Right, Left and Centre: The Politics of Some Canadians. Chapter 29, Part Two: the Jihadi That Never was by Dave Jaffe.

    The Jihadi That Never Was: Part Two.


    Khalid tuned into the chat line that he'd found on the Internet. He grew his brown beard longer and started to wear a long robe.He joined  a local mosque where people had scrawled things on the outside walls like "A Bas Les Arabes" or "Down With Arabs." He prayed to Allah five times a day. The mosque didn't support Salafi Islam but it kept Khalid in touch with Islamic precepts or rules.
     The world one day said the Salafis would be ruled according to Sharia law. All Jews and Christians can be killed. Also on the targets of jihadis were Shiites and Sunni Moslems who co-operated with western countries. The black flag of Islam would fly everywhere. All wars would end and injustice would vanish. Of course some people would have to be killed especially those who stood in the way of what the Salafis called 'The Project' or the victory of Salafi Islam. This creed in some ways resembles so many utopian projects of the past. "Innumerable millions of human beings were killed in the 20th century in the name of utopia," wrote the Polish essayist and poet Czeslaw Milosz. Milosz lived for a time in communist ruled Poland and his book 'The Captive Mind' is an invaluable guide to what communist rule was like.
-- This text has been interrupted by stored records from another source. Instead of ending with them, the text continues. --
Surrogate-model predictions for materials that may not exist.

Zn3PrLaAs4 [Pmna] was studied in ML-r2SCAN+rVV10, where its formation energy from the elements equals -0.93 eV per atom. MnMgSe4 [P21/c] was studied in ML-r2SCAN+rVV10, where its effective mass of electrons equals 0.81 mₑ. a (110)-oriented MgSi2O5 surface [P-1] (from the bulk band edges) was studied in ML-HSE06, where its ionization potential (IP) equals 8.55 eV. Within ML-HSE06, SnMnF4 [P-1] is found to have an estimated band-gap energy of 4.36 eV. Within ML-r2SCAN with HSE06 band edges, a film of NbAl3 on CdTe(001) (remark: this method failed a lab check) is found to have an electron injection barrier of 0.25 eV. Within ML-r2SCAN+U, TaNiLaO6 [Pmma] is found to have an effective mass of electrons of 1.18 mₑ. Within ML-r2SCAN with HSE06 band edges, a film of Mo3P on 4H-SiC(0001) (remark: this method failed a lab check) is found to have an electron injection barrier of 1.09 eV. Within an ML model of a dielectric-dependent hybrid + spin-orbit coupling, the β-Ga0.75Al1.25O3/β-Al1.75In0.25O3 heterojunction grown on β-Ga2O3(010) (remark: this method failed a lab check) is found to have a valence band step from β-In0.25Al1.75O3 to β-Al1.25Ga0.75O3 of 0.19 eV. Within ML-r2SCAN, AgRh2Sc4 [Amm2] is found to have an ωp of 3.06 eV. Within ML-r2SCAN+rVV10 with HSE06 band edges, Cmcm CrB(010) on R-3m B(01-12) (remark: this method failed a lab check) is found to have an electron injection barrier of 1.33 eV. Within ML-r2SCAN, melt-quenched amorphous Si0.46Al0.32Ta0.22O1.121N0.552 (remark: a learned potential made the glass) is found to have a low-frequency dielectric constant of 9.4. Within ML-r2SCAN+rVV10, CaCr3Hg3IrBr12 [P-1] is found to have an effective mass of electrons of 6.1 mₑ. A pair of Ba_Y and Y_Ba antisite defects in FeYBa2S5 [C2/c] (charge: 0) was studied in ML-r2SCAN+rVV10, where its close anti-site pair energy equals 2.24 eV. Within ML-r2SCAN, Tc3Rh on amorphous ZrO2 (remark: a learned potential made the glass) is found to have an unrelaxed interfacial separation energy per unit area of 2.46 J m-2. Within ML-r2SCAN, a (101)-oriented cotunnite strontium fluoride surface (from the bulk band edges) is found to have an ionization potential (IP) of 8.52 eV. monolayer α-In2Se3 (octahedral In down) on Cd(0001) was studied in ML-r2SCAN+rVV10, where its unrelaxed separation energy per unit area equals 0.55 J m-2.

Learned estimates of DFT results for possibly hypothetical materials (not first-principles results):

Q: What does ML-HSE06 give for Cs2RbKF4 (P2/m)?
A: The estimated band-gap energy is 7.37 eV.

Task: estimate the ML-HSE06 result for AlSnGeP (R3m).
Answer: estimated band-gap energy 0.60 eV

Task: estimate the ML-HSE06 result for AuSCl (P-1).
Answer: estimated band-gap energy 1.35 eV

Task: estimate the ML-HSE06 result for Rb7Sn7PdI7Cl16 (P-1).
Answer: estimated band-gap energy 1.72 eV

Q: What does ML-HSE06 give for SrCaMg2Pt4O12 (P1)?
A: The estimated band-gap energy is 3.06 eV.

Q: What does ML-HSE06 give for LaPaO4 (P4/mmm)?
A: The estimated band-gap energy is 4.10 eV.

Q: What does ML-HSE06 give for RbMn2Tl3Br3Cl6 (R3)?
A: The estimated band-gap energy is 3.00 eV.

Task: estimate the ML-HSE06 result for SnGe3Se4 (Pm).
Answer: estimated band-gap energy 1.18 eV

Properties predicted by machine learning (not first-principles results):

At the ML-r²SCAN+U level, Rb₂Sc₃V₆AgO₂₁ in C2/m, monoclinic shows a vibrational free energy (1000 K) of -240 meV/atom. According to ML-r²SCAN, Sc₂MnS₄ in I23, cubic has a vibrational free energy (1000 K) of -328 meV/atom. According to ML-r²SCAN+rVV10, Ag2BeSiTe3Se in Cm has a vibrational free energy (1000 K) of -447 meV/atom. According to ML-r²SCAN, Ca₂Cu₆NiW in P3̄1m, trigonal has a vibrational free energy (1000 K) of -412 meV/atom. At the ML-r²SCAN+rVV10 level, YZrScSe5 in P3 shows a vibrational free energy (1000 K) of -427 meV/atom. At the ML-r²SCAN level, Tm2CdO2Cl4 in P-4m2 shows a vibrational free energy (1000 K) of -363 meV/atom. According to ML-r²SCAN+rVV10, BaCu in Fmmm, orthorhombic has a vibrational free energy (1000 K) of -567 meV/atom. At the ML-r²SCAN level, Sn₆Ge₁₆IrTaO₄₈ in P1, triclinic shows a vibrational free energy (1000 K) of -194 meV/atom.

glassy germanium titanium aluminum oxide (Ge0.52Ti0.4Al0.08O1.96) by ML-r2SCAN (remark: a learned potential made the glass) → static dielectric constant 11.0
glassy hafnium titanium yttrium silicon oxide (Hf0.48Ti0.26Y0.14Si0.12O1.93) by ML-r2SCAN (remark: a learned potential made the glass) → static dielectric constant 18.5
BaYSiGeO4 in P21/c, no. 14 by ML-r2SCAN → electronic permittivity by r2SCAN 4.91
Al0.4375Ga0.5625As0.4375P0.5625–AlSb0.375As0.625 heterointerface, pseudomorphic on GaAs(110) by ML-HSE06+SOC (remark: this method failed a lab check) → hole barrier from the first layer into the second -0.61 eV
Ga2GeO5(01-12) surface in R-3m, no. 166 by ML-r2SCAN → ionization potential 7.56 eV
ReB2 on SiGe(001) by ML-r2SCAN → interface energy 2.59 J/m²
B2 PrHg (110)/cubic HfN (100) stack by ML-r2SCAN+rVV10 (remark: this method failed a lab check) → work of separation 1.79 J/m²
Cd (0001)–ML MoSe2 interface by ML-r2SCAN+rVV10 → unrelaxed work of separation 0.47 J/m²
Surrogate-model predictions for known or invented materials.

Compound; Space group; System; Functional; Remark; Transition level above valence band (+1/0) [eV]
TlTaO3; P4mm; Zr on Ta's site; ML-DD-RSH-CAM; further charges may be stable; 0.3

formula & theory & remark & work of separation [J/m²] \\
\hline
film of NdHg (100) on ErAuSn (110), coincidence cell 3 & ML-r2SCAN+rVV10 & this method failed a lab check & 2.28 \\
film of ScAl$_{3}$ (111) on Bi$_{2}$Te$_{2}$S (0001) & ML-r2SCAN+rVV10 & this method failed a lab check & 0.54 \\
Fd-3m LaRh2(111) on P6/mmm MgB2(0001) & ML-r2SCAN+rVV10 & this method failed a lab check & 4.63 \\
film of HfO$_{2}$ (010) (Pbca) on CrB (111) & ML-r2SCAN+rVV10 & this method failed a lab check & 2.33 \\
cubic CdS(100)/orthorhombic LaCrO₃(100) & ML-r2SCAN+rVV10 & this method failed a lab check & 1.03 \\
film of Na$_{2}$O (111) on Zr$_{2}$Si (101) & ML-r2SCAN+rVV10 & this method failed a lab check & 1.43 \\
film of NiSb$_{2}$ (010) on InGaSb$_{2}$ (100) [zincblende (110)] & ML-r2SCAN+rVV10 & this method failed a lab check & 0.92 \\
film of CuGaO$_{2}$ (01$\bar{1}$2) on PbS (100) & ML-r2SCAN+rVV10 & this method failed a lab check & 0.71 \\
film of Pd$_{3}$Sn (110) on SnO$_{2}$ (100) & ML-r2SCAN+rVV10 & this method failed a lab check & 1.42 \\
film of Na$_{2}$S (111) on Hf$_{5}$Te$_{4}$ (110) & ML-r2SCAN+rVV10 & this method failed a lab check & 0.51 \\
film of CuCrO$_{2}$ (1$\bar{1}$02) on cubic SnS (100) & ML-r2SCAN+rVV10 & this method failed a lab check & 0.80 \\
film of cubic GeTe (100) on BaCu$_{2}$O$_{2}$ (100) & ML-r2SCAN+rVV10 & this method failed a lab check & 0.91 \\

Sr2PtCuN (P4/mmm) by ML-PBEsol with spin–orbit coupling → resistivity ρ at 300 K 22.8 μΩ-cm
amorphous Ge8Ag67Te25 by ML-r²SCAN with HSE06's shift (remark: a learned potential made the glass; this method failed a lab check) → predicted optical band gap (Tauc) 1.19 eV
monolayer MoSSe (Se side down) on VS2 by ML-r²SCAN+rVV10 → unrelaxed work of separation W_sep 0.35 J m⁻²
FePbO3 (No. 11) by ML-r²SCAN+U → CBM effective mass 0.93 m₀
CaIrGe (No. 129) by ML-r2SCAN meta-GGA → shear modulus μ 53 GPa
CuTcO4 (No. 2) by ML-r2SCAN meta-GGA → CBM effective mass 3.5 m₀
Rh3P (No. 194) by ML-r2SCAN meta-GGA → K_0 256 GPa
Im-3m V(110) on Cm B4C(010) by ML-r²SCAN+rVV10 with HSE06 band edges (remark: this method failed a lab check) → electron Schottky barrier 2.21 eV
Rh(001) on top of BaO(110) by ML-r²SCAN+rVV10 with HSE06 band edges → electron Schottky barrier 1.01 eV
Zr3Si on amorphous HfO2 by ML-r2SCAN meta-GGA (remark: a learned potential made the glass) → unrelaxed work of separation 3.29 J m⁻²
AgGaV2O7 (P-1) by ML-r²SCAN+U → shear modulus μ 35.7 GPa
CuSiAsS (No. 160) by ML-HSE06 with spin-orbit coupling where it matters, over all directions → CBM effective mass 0.32 m₀
Ba2Zn(OH)6 (P21/c) by ML-r²SCAN+U and HSE06 → static relative permittivity 13.8
In0.5625Al0.4375As0.9375P0.0625/Al0.25Ga0.75As0.5Sb0.5 heterojunction (substrate: InAs0.875P0.125(001)) by ML-HSE06 with spin–orbit coupling (remark: this method failed a lab check) → conduction band step from the first layer to the second layer 0.16 eV
ZrGe on an O-terminated diamond(110) substrate by ML-r²SCAN with HSE06 band edges (remark: this method failed a lab check) → electron Schottky barrier 3.35 eV
In(103) slab (No. 141) by ML-r2SCAN meta-GGA → WF 3.96 eV
RbAg2Ga2(BO3)3 (No. 13) by ML-HSE06 hybrid DFT → high-frequency dielectric constant ε_∞ 2.86
indium in nickel at 400 K by ML-r2SCAN meta-GGA → ΔG_seg at grain boundaries -0.74 eV
TiIr3 on an AlGaN2(000-1) substrate by ML-r2SCAN meta-GGA → interface energy E_int 1.73 J m⁻²
amorphous HfO2–Zn3W interface by ML-r2SCAN meta-GGA (remark: a learned potential made the glass) → unrelaxed work of separation 1.08 J m⁻²
Ga0.125Al0.875P/CdS heterojunction (substrate: In0.375Al0.625As(001)) by ML-HSE06 with spin–orbit coupling (remark: this method failed a lab check) → conduction band step from the first layer to the second layer -0.39 eV
Ca3In5 (Cmcm), neutral Ca vacancy, Ca-rich by ML-r2SCAN meta-GGA → E_f 2.10 eV
Th3N4(0001) slab (No. 176), from the bulk band edges by ML-r2SCAN meta-GGA → ionization potential (IP) 4.02 eV
ZnV3(SO4)6 (No. 115) by ML-r²SCAN+U → E_f -1.77 eV atom⁻¹
GaSb0.5As0.5/Ga0.9375In0.0625Sb heterojunction (substrate: InP(001)) by ML-HSE06 with spin–orbit coupling (remark: this method failed a lab check) → conduction band step from the first layer to the second layer 0.33 eV
amorphous Zr15Se85 by ML-r²SCAN+rVV10 (remark: a learned potential made the glass) → formation energy -0.35 eV atom⁻¹
amorphous W51B22P27 by ML-r2SCAN meta-GGA (remark: a learned potential made the glass) → formation energy 0.02 eV atom⁻¹
Sn(101)/PrOBr(001) by ML-r²SCAN+rVV10 (remark: this method failed a lab check) → W_sep 0.26 J m⁻²
amorphous SiO2–HfO2 dielectric stack incorporating a layer of Pm–Dy–O with cation fractions of 75% Pm and 25% Dy by ML-r2SCAN meta-GGA (remark: a learned potential made the glass; this method failed a lab check; the HfO2 is largely crystalline) → ΔV_th -0.515 V
KPd3Te4 (Fmm2) by ML-r2SCAN meta-GGA → resistivity ρ at 300 K 111 μΩ-cm
Cu2ZnGeS4 (No. 121) by ML-HSE06 hybrid DFT → static relative permittivity 9.1
I41/amd HfSiO4(100) on Im-3 IrAs3(110) by ML-r²SCAN+rVV10 with HSE06 band edges → valence band step from the substrate to the film -4.73 eV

Communism too tried to establish a utopia but in the end millions died under communist rule.
      "The Christians hate us too," Moslems on the chat line told Khalid. Khalid didn't check with others to find out whether this was true. Yet he did notice that when he wore a long robe and grew his beard longer, some people seemed to bump into him on purpose, while others swore at him in the street.
    Soon the people on the chat line asked Khalid whether he thought of going to Syria to fight the Assad regime. Khalid started to wonder whether he should go there. He learned that in that country young jihadis and others were trying to overthrow the government of Bashir al-Assad. Of course the odds of coming back alive from such a project weren't too high. For Assad's government is backed by Russian and Iranian troops. Assad and his allies have wiped out hundreds of jihadis.
      So though Khalid admitted that he wanted to go to Syria, he never did get there. He knew or learned that many young warriors for Islam or the Salafi brand of Islam had died there. "It would have been dangerous for me," he notes. Yet though Khalid never did get to Syria, he was visited at his parents' home by the R.C.M.P. He says now that he's under constant R.C.M.P. surveillance and he can't rravel more than 10 kilometres from his parents' house without notifying the police. This may or may not be true. For this writer met Khalid in Vancouver which is a long way from Montreal. So maybe he did tell the police he was going to take a trip across Canada. Or maybe he wasn't under surveillance at all.
     In any case all over the world there are millions of young men who like Khalid are jobless and poor. Some of them find their destiny or future in crime or war. Khalid was lucky. He's still alive. Yet his future remains doubtful for he has no money and no job. Still, as he says, "I won't be violent that's for sure." He remains a Moslem but not a violent one.